- **Passage provided**
All of lore.kernel.org
 help / color / mirror / Atom feed
From: Steve Wise <swise@opengridcomputing.com>
To: "'J. Bruce Fields'" <bfields@fieldses.org>,
	Tom Tucker <tom@opengridcomputing.com>
Cc: "'Yan Burman'" <yanb@mellanox.com>,
	linux-nfs@vger.kernel.org, linux-rdma@vger.kernel.org,
	"'Or Gerlitz'" <ogerlitz@mellanox.com>
Subject: Re: NFS over RDMA crashing
Date: Sat, 08 Mar 2014 13:20:48 -0600	[thread overview]
Message-ID: <531B6D90.2090208@opengridcomputing.com> (raw)
In-Reply-To: <531B47B3.1070503@opengridcomputing.com>


> I removed your change and started debugging original crash that 
> happens on top-o-tree.   Seems like rq_next_pages is screwed up.  It 
> should always be >= rq_respages, yes?  I added a BUG_ON() to assert 
> this in rdma_read_xdr() we hit the BUG_ON(). Look
>
> crash> svc_rqst.rq_next_page 0xffff8800b84e6000
>   rq_next_page = 0xffff8800b84e6228
> crash> svc_rqst.rq_respages 0xffff8800b84e6000
>   rq_respages = 0xffff8800b84e62a8
>
> Any ideas Bruce/Tom?
>

Guys, the patch below seems to fix the problem.  Dunno if it is correct 
though.  What do you think?

diff --git a/net/sunrpc/xprtrdma/svc_rdma_recvfrom.c 
b/net/sunrpc/xprtrdma/svc_rdma_recvfrom.c
index 0ce7552..6d62411 100644
--- a/net/sunrpc/xprtrdma/svc_rdma_recvfrom.c
+++ b/net/sunrpc/xprtrdma/svc_rdma_recvfrom.c
@@ -90,6 +90,7 @@ static void rdma_build_arg_xdr(struct svc_rqst *rqstp,
                 sge_no++;
         }
         rqstp->rq_respages = &rqstp->rq_pages[sge_no];
+       rqstp->rq_next_page = rqstp->rq_respages;

         /* We should never run out of SGE because the limit is defined to
          * support the max allowed RPC data length
@@ -276,6 +277,7 @@ static int fast_reg_read_chunks(struct svcxprt_rdma 
*xprt,

         /* rq_respages points one past arg pages */
         rqstp->rq_respages = &rqstp->rq_arg.pages[page_no];
+       rqstp->rq_next_page = rqstp->rq_respages;

         /* Create the reply and chunk maps */
         offset = 0;



WARNING: multiple messages have this Message-ID (diff)

- **Study questions**
**A.** In the NFS over RDMA message, which function did the writer add a BUG_ON() to?
**B.** For each statement, say whether the NFS over RDMA message agrees with it (yes or no), and quote the words that decide it: (i) The writer is sure the patch is correct. (ii) The patch sets rq_next_page to rq_respages. (iii) The message was sent on a Sunday.

- **Input data**
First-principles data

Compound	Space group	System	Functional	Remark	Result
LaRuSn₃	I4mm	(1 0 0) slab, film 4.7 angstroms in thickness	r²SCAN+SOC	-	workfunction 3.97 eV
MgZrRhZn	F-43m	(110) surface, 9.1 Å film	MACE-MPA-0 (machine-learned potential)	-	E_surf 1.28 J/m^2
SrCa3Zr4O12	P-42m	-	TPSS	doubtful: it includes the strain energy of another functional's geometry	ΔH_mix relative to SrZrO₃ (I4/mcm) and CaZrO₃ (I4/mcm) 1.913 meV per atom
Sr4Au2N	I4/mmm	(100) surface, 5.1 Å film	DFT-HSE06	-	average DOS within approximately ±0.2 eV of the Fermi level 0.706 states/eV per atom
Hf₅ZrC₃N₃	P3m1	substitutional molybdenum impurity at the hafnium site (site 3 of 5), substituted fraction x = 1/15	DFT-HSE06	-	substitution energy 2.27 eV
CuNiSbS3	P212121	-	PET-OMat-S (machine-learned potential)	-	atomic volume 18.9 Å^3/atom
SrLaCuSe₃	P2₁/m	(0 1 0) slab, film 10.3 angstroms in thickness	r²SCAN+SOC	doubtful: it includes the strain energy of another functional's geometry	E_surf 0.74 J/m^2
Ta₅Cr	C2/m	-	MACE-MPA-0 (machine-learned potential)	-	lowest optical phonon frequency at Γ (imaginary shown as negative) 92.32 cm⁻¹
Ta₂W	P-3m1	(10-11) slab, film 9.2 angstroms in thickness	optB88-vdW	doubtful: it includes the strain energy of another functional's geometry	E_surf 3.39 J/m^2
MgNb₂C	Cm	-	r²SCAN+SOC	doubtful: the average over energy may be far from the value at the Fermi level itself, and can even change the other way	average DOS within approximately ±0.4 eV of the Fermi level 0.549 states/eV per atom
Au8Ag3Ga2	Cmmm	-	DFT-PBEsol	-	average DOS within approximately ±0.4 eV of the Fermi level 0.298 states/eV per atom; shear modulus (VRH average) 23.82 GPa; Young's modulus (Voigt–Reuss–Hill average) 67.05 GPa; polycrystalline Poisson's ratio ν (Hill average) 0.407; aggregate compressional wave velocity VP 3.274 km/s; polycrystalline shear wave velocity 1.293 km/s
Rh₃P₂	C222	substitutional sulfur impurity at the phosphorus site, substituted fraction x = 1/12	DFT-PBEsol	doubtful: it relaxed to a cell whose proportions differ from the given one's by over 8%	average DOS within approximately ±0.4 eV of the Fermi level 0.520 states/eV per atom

- **Task responses**
**A.** rdma_read_xdr()

**B.**
(i) No: "Dunno if it is correct though."
(ii) Yes: "rqstp->rq_next_page = rqstp->rq_respages;"
(iii) No: "Sat, 08 Mar 2014"